What is Microsoft (or are they) Thinking?
First the news:
If you want to develop desktop applications—anything that runs at the command line or on the conventional Windows desktop that remains a fully supported, integral, essential part of Windows 8—you’ll have two options: stick with the current Visual C++ 2010 Express and Visual C# 2010 Express products, or pay about $400-500 for Visual Studio 11 Professional. A second version, Visual Studio 11 Express for Web, will be able to produce HTML and JavaScript websites, and nothing more.
from Ars Technica
So basically, you now have to pay for Visual Studio if you want to do anything more than write Metro apps.
In addition to making a mockery of Microsoft’s claim that the desktop is important to Windows 8, the move means that Windows is no longer a good platform for learning basic skills like “how to program.” Few of us are born with the ability to write a program; most of us have to learn using a combination of books and online resources. Programming can be a complex task even on a good day, and to keep this complexity tractable, most beginner developers stick to simple, command-line programs without rich GUIs. This allows a much greater focus on mastering the programming language and core concepts.

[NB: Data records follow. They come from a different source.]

Magnetic moments of V3SbF12 (Im-3m)

The starting structure is that of Cu3SbF12 (Im-3m), with Cu replaced by V.

VASP relaxed the atoms and the lattice in PBE+U, with PBE PAW potentials (F, V_pv, Sb), a 520 eV cutoff, Gaussian smearing of 0.05 eV, U = 3.25 eV on V d and 4×4×4 k-points along the computed cell's own vectors. r2SCAN was run once at that geometry, with no U, from the same starting spins. The spins are collinear and spin–orbit coupling is left out, so no moment has an orbital part. An atom's moment is the part within a sphere round it, so the atoms' moments needn't add up to the cell's. In a test, such moments on V to Ni lay typically 0.2 to 0.4 μB from measured ordered moments. In a test, a search of spin orders like the one below ended with antiparallel spins for three in four known antiferromagnets, and with parallel ones for seven in eight ferromagnets.

Computing times, on virtual CPUs of a shared Intel Xeon server
Method | k-points | Work | Runs | Total CPU time
PBE+U (VASP) | 4×4×4 | 1 cell of 16 atoms, relaxed | 3 | 29 min
r2SCAN (VASP) | 4×4×4 | 1 cell of 16 atoms, fixed geometry | 1 | 51 min
A total includes any relaxation, mostly from another method's geometry, and further runs for band edges, spin states, other properties or references, whose cells and meshes can differ.

A machine-learned potential finds that the relaxed structure, once disturbed, distorts and gains about 10 meV per atom or more. The PBE+U formation energy is against the pure elements, each relaxed by the same method but with no U on V. It includes the fitted corrections of Wang et al. (2021) that the Materials Project uses: −0.462 eV for each F and −1.700 eV for each V. In a test on known compounds, such values lay typically 0.05 eV per atom from measured enthalpies, and over 0.18 in one case of ten. It doesn't show whether the crystal is stable against other compounds.

The crystal is cubic (Im-3m). Its 16-atom cell in fractional coordinates:
a, b, c = 7.043, 7.043, 7.043 Å; α, β, γ = 109.47°, 109.47°, 109.47°
F 0.25 0.5 0.75
F 0.2618 0.2618 0
F 0 0.7382 0.7382
F 0 0.2618 0.2618
F 0.2618 0 0.2618
F 0.7382 0.7382 0
F 0.7382 0 0.7382
F 0.75 0.5 0.25
F 0.5 0.75 0.25
F 0.5 0.25 0.75
F 0.75 0.25 0.5
F 0.25 0.75 0.5
V 0.5 0.5 0
V 0 0.5 0.5
V 0.5 0 0.5
Sb 0 0 0

Spin moments in μB, in the same order of atoms:
PBE+U: −0.01 0.02 0.02 0.02 0.02 0.02 0.02 −0.01 −0.01 −0.01 −0.01 −0.01 1.90 1.90 1.90 −0.01
r2SCAN: −0.02 0.03 0.03 0.03 0.03 0.03 0.03 −0.02 −0.02 −0.02 −0.02 −0.02 1.87 1.87 1.87 0.00

Property | Method and value
Net spin moment of the 16-atom cell | PBE+U gives 6.00 μB, r2SCAN gives 6.00 μB
Formation energy | PBE+U gives −3.024 eV/atom
Volume | PBE+U gives 16.81 Å³ per atom

In PBE+U the state given has parallel spins, and a gap at the computed k-points. Its spins started with sizes of 3 μB on V. The crystal was first relaxed from a start with parallel spins, and one other pattern of signs was then tried at that geometry. The first state is the one given. The other had antiparallel spins that don't cancel, with a net moment of 2.00 μB for this cell, and lay 121 meV per atom of V above it. An order that wasn't tried may lie lower. The relaxation kept the symmetry of the atoms and their starting spins. Any distortions of under 0.02 Å were then averaged out.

But that’s not the biggest problem. As the article’s author correctly notes:
Charging developers for Visual Studio is, in effect, making developers pay money for the privilege of making Windows worth buying. And yet, without third-party software, Windows itself has next to no value; it doesn’t seem right to make programmers pay just to be able to make Microsoft’s operating system valuable.
Let’s step back and think about what it is that made Windows as ubiquitous as it is now: thrid-party software development. And now Microsoft, the company with probably the best tradition of developer relations, is destroying Windows and Visual Studio (one of the most amazing IDE’s ever created) as a developer-friendly platform. Ok, so the counter argument: there are other tools for application development on Windows. Yes, there are. But have you tried using them? They are not much fun to try and work with. Also, development on other platforms already does not have the cost that Microsoft is now requiring (Linux is free, and Apple only charges something like, 5 bucks). Unless I’m badly mistaken, I foresee a significant movement away from Windows as the development platform of choice in the not-so-distant future. No, it probably won’t really show for two, three, maybe even four years, but this is totally the wrong direction Microsoft should be taking.
It begs another question, too. Why would Microsoft force developers to shell out $500 to develop for the desktop, and yet leave the tools for Windows Phone 7 and Metro app development free? Are they that desperate to try and force developers to develop for them? Sorry Microsoft, but this seems like a really stupid move for the future of your platform.